Tuesday, May 10, 2011

Summer Soup

I know that parts of the country are still having occasional snow flurries, but here in the Phoenix area the high temps have been in the 90's and low 100's lately.  When the weather is this hot I like to start dinner with salad or a cold soup, and gazpacho is probably my favorite cold soup.  This version takes quite a bit of chopping but leftovers (if you have any) will last for several days in the refrigerator.

This is chunky Southwestern gazpacho rather than the smooth Spanish version.

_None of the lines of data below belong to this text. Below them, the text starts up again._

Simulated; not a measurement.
{"formula": "Tl4Sm3ErS8", "space_group": "R-3m", "property": "band gap", "method": {"name": "HSE06, without phonons or spin–orbit coupling, but for the values that name the coupling", "program": "our DFT code", "known_error": "In our tests on six semiconductors with 4f electrons in the core, HSE06's gap was narrower than the measured one, mostly an edge of absorption, by 0.35 eV on average and by up to 0.6."}, "notes": ["Whether the gap is direct is left open, since the calculated cell is nearly 4 copies of a smaller one, whose bands it folds together.", "Real 4f levels can lie within the gap, and absorb light below it.", "The remaining notes are on the crystal's structure and ground state.", "Sm and Er are calculated as trivalent, with their 4f electrons held in the core, so those moments and levels are left out. Their PAW files are pslibrary's, regenerated with an added f projector that was set by agreement with VASP.", "Sm's empty 4f level may really lie below the conduction band, and narrow the gap.", "The ground state's values with spin–orbit coupling are our DFT code's without it, plus the changes that VASP finds in r²SCAN, since our DFT code can't add it with our PAW files that hold 4f electrons in the core."], "structure": {"cell": {"a": 8.095, "c": 22.345}, "sites": [["Tl", "3a", 0, 0, 0], ["Tl", "9e", 0.5, 0, 0], ["Sm", "9d", 0.5, 0, 0.5], ["Er", "3b", 0, 0, 0.5], ["S", "6c", 0, 0, 0.2351], ["S", "18h", 0.163, 0.837, 0.5673]], "relaxed_in": "r²SCAN+rVV10", "starting_structure": "a calculated one from the Alexandria database"}, "values": {"band_gap_eV": 2.12, "gap_type": null, "least_direct_gap_eV": null, "band_gap_with_spin_orbit_eV": 2.1}, "ground_state": {"method": "r²SCAN+rVV10", "program": "our DFT code", "energy_above_hull_meV_per_atom": 3, "band_gap_eV": 1.71, "band_gap_with_spin_orbit_eV": 1.68, "magnetic_order_without_4f_moments": "none"}, "notes_on_the_results": {"notes": ["The gap with spin–orbit coupling is HSE06's, less the 0.02 eV that the coupling takes from the gap in VASP's r²SCAN on this structure. That is only an estimate. The coupling can't be added in our DFT code, since our PAW files with 4f electrons in the core are only scalar-relativistic."]}, "run_times": {"this_property": ["Our DFT code, HSE06 single point with band energies (16 atoms, 25 k-points, bands at 3 k-points): 72 s on 16 vCPUs (AMD EPYC)."]}}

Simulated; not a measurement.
{"formula": "RbMgVCl6", "space_group": "C2", "property": "Bader charges", "method": {"name": "r²SCAN+U+rVV10 (U = 1 eV on V), with Bader's analysis of the density", "program": "our DFT code", "known_error": "In our tests on over 100 crystals, our DFT code's and VASP's mean charges of an element differed by 0.01 e in the median, and by about 0.3 e at most, in perchlorates, where our DFT code's match a calculation with all the electrons."}, "notes": ["A Bader charge is not an oxidation state: in a salt it's usually smaller, and in an alloy it also counts how the atoms share the space.", "Our own script averages the atoms' charges, and gives any maximum of the density on a bond between two like atoms of a non-metal or metalloid to those atoms.", "The remaining notes are on the crystal's structure and ground state.", "The crystal's structure is within 0.1 Å of space group P312.", "In our tests on five chlorides and bromides, the gap in r²SCAN with a U was up to 1.5 eV too narrow.", "r²SCAN+U+rVV10 can choose the wrong magnetic order, or give one to a crystal that really has none.", "With a U, an order of the d orbitals can distort a crystal far more than it really does."], "caution": "The crystal's structure or ground state is in some doubt; see the notes after the results.", "structure": {"cell": {"a": 6.334, "b": 10.97, "c": 7.238, "beta": 90.32}, "sites": [["Rb", "2a", 0, 0, 0], ["Mg", "2b", 0, 0.3332, 0.5], ["V", "2b", 0, 0.6675, 0.5], ["Cl", "4c", 0.1258, 0.5052, 0.6944], ["Cl", "4c", 0.1759, 0.8119, 0.6921], ["Cl", "4c", 0.1914, 0.1805, 0.6909]], "relaxed_in": "r²SCAN+U+rVV10 (U = 1 eV on V)", "starting_structure": "a calculated one from the Alexandria database"}, "values": {"mean_charges_e": {"Rb": 0.89, "Mg": 1.74, "V": 1.8, "Cl": -0.74}, "mean_basin_volumes_Å3": {"Rb": 28.5, "Mg": 5.4, "V": 9.3, "Cl": 31.5}}, "ground_state": {"method": "r²SCAN+U+rVV10", "program": "our DFT code", "energy_above_hull_meV_per_atom": 23, "magnetic_order": "ferromagnetic", "kind_of_order_is_decided_in_this_method": false}, "notes_on_the_results": {"notes": ["The basins leave out 8% of the cell, where the density is under 0.001 electrons per bohr³.", "The remaining notes are on the crystal's structure and ground state.", "The crystal's relaxation began in space group P312 with 9 atoms in the primitive cell, and didn't keep that symmetry.", "The magnetic order is undecided, since the lowest states are too close to rank with confidence.", "The gap depends on the order: in r²SCAN+U+rVV10 and on the same k-points, another state, with opposed spins and no net moment, has a gap that is 0.09 eV wider."]}, "run_times": {"this_property": ["Our DFT code, r²SCAN+U+rVV10 single point with Bader charges (9 atoms, 144 k-points, spin-polarised): 46 s on 16 vCPUs (Intel Xeon)."]}}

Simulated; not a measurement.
{"formula": "NaCl3", "space_group": "Pnma", "property": "refractive index and optical absorption", "method": {"name": "r²SCAN by independent particles, moved to HSE06's gap, without excitons, local fields, phonons or spin–orbit coupling", "program": "dft", "known_error": "In our tests on 54 crystals with direct gaps over 1.2 eV, it missed the refractive index measured below the gap by 3% on average, while Abbe numbers were about a quarter too high, and absorption near the edge was often only half the measured."}, "notes": ["Local fields, which are strong in a molecule or a molecular ion, would lower the index most along its bonds, and can halve the birefringence.", "The onsets share the error of HSE06's gap. In our tests on 150 semiconductors to which it gave 1 to 4 eV, HSE06 missed the measured gap by 0.3 eV on average, and was up to about 1 eV too narrow in ionic ones.", "Coordinates of k are in the reciprocal axes of the conventional cell.", "The remaining notes are on the crystal's structure and ground state.", "DFT overbinds the Cl₃⁻ ion. In our test of the free ion, Cl⁻ and Cl₂ bind by 1.07 eV in CCSD(T), but by 1.50 in r²SCAN and 1.29 in HSE06. So a crystal that holds it can seem more stable than it is, by about that difference for each ion. In our tests on three salts of Br₃⁻ and I₃⁻, which are measured from the solid halogens, r²SCAN and HSE06 differed by under 0.1 eV, against 0.6 to 0.7 for those of F₃⁻.", "The gap of a halide in r²SCAN is typically 25 to 35% too narrow, by our tests."], "caution": "The crystal's structure or ground state is in some doubt; see the notes after the results.", "values": {"refractive_index_at_long_wavelengths": 1.98, "electronic_permittivity": 3.93, "refractive_index_at_589_nm": 2.09, "refractive_index_at_589_nm_by_polarisation": {"along a": 2.46, "along b": 1.6, "along c": 2.11}, "birefringence_at_long_wavelengths": 0.711, "birefringence_at_589_nm": 0.858, "abbe_number": 12, "onset_of_direct_absorption_at_1_per_μm_eV": 4.07, "onset_above_band_gap_eV": 0.12, "onset_of_direct_absorption_at_10_per_μm_eV": 4.12, "direct_absorption_at_589_nm_per_μm": 0, "efficiency_of_an_ideal_solar_cell_0.5_μm_thick_by_direct_absorption_percent": 0.0}, "structure": {"cell": {"a": 8.424, "b": 5.596, "c": 8.096}, "sites": [["Na", "4c", 0.1832, 0.25, 0.0594], ["Cl", "4c", 0.1219, 0.25, 0.552], ["Cl", "4c", 0.3592, 0.25, 0.363], ["Cl", "4c", 0.417, 0.25, 0.7919]], "relaxed_in": "r²SCAN", "starting_structure": "a calculated one from the Open Quantum Materials Database"}, "ground_state": {"method": "r²SCAN", "program": "dft", "energy_above_hull_meV_per_atom": 72, "magnetic_order": "none"}, "notes_on_the_results": {"notes": ["Every transition is moved up by 1.03 eV, which makes the least direct gap 3.96 eV, as in HSE06. That is also its band gap.", "The transition across r²SCAN's least direct gap, at the zone-boundary point k = (0, 0, 0.5), is forbidden or nearly so: its Kane energy 2|p|²/m is under 0.01 eV. The first transition at that point whose mean Kane energy is 1 eV or more lies 0.25 eV higher.", "Some polarisation reaches 1 per μm at 4.07 eV, and at 4.24 eV all of them do, a spread of 0.17 eV. By axis, it is first reached at 4.07 eV along a, 4.24 eV along b and 4.08 eV along c.", "Up to 11 eV, the mean ε₂, smoothed, has peaks of 16 at 4.9 eV, 0.33 at 7.6 eV and 2.5 at 9.1 eV.", "The remaining notes are on the crystal's structure and ground state.", "Another structure of this formula, one from OQMD in space group R-3m, lies 13 meV per atom below the crystal."]}, "run_times": {"this_property": ["HSE06 single point with band energies (16 atoms, 36 k-points, bands at 6 k-points): 29 s on 16 vCPUs (AMD EPYC).", "r²SCAN single point with independent-particle optics, 2 runs (16 atoms, 54 k-points): 14 s (1 k-point for the optics, 32 empty bands) and 5.8 min (71 empty bands) on 4 vCPUs (AMD EPYC).", "Together these used 32 vCPU-minutes."]}}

About 1 cup each of coarsely chopped:
  • Tomatoes
  • Onion (best with a sweet onion like Vidalia or Walla Walla)
  • Green bell pepper
  • Red or yellow bell pepper
  • Cucumber
  • Celery
1 tsp minced fresh Serrano chile
2 Tbsp chopped fresh cilantro
2 cups low-sodium V-8 or tomato juice
1 Tbsp olive oil
2 Tbsp red wine vinegar
1 Tbsp fresh lime juice
Salt and pepper to taste

Stir together in a large bowl.  Use a stick blender or food processor to chop the ingredients a little more finely and blend them together.  (I like my gazpacho with a coarse, slightly crunchy texture but puree it if you prefer.)  Chill before eating.  Makes about four large servings.  Variations: Add small amounts of whatever other fresh vegetables look good at the market – carrots, radishes, jicama, etc.

"I didn't care much for the gazpacho soup. I mean where's the fun of sending it back because it isn't hot?"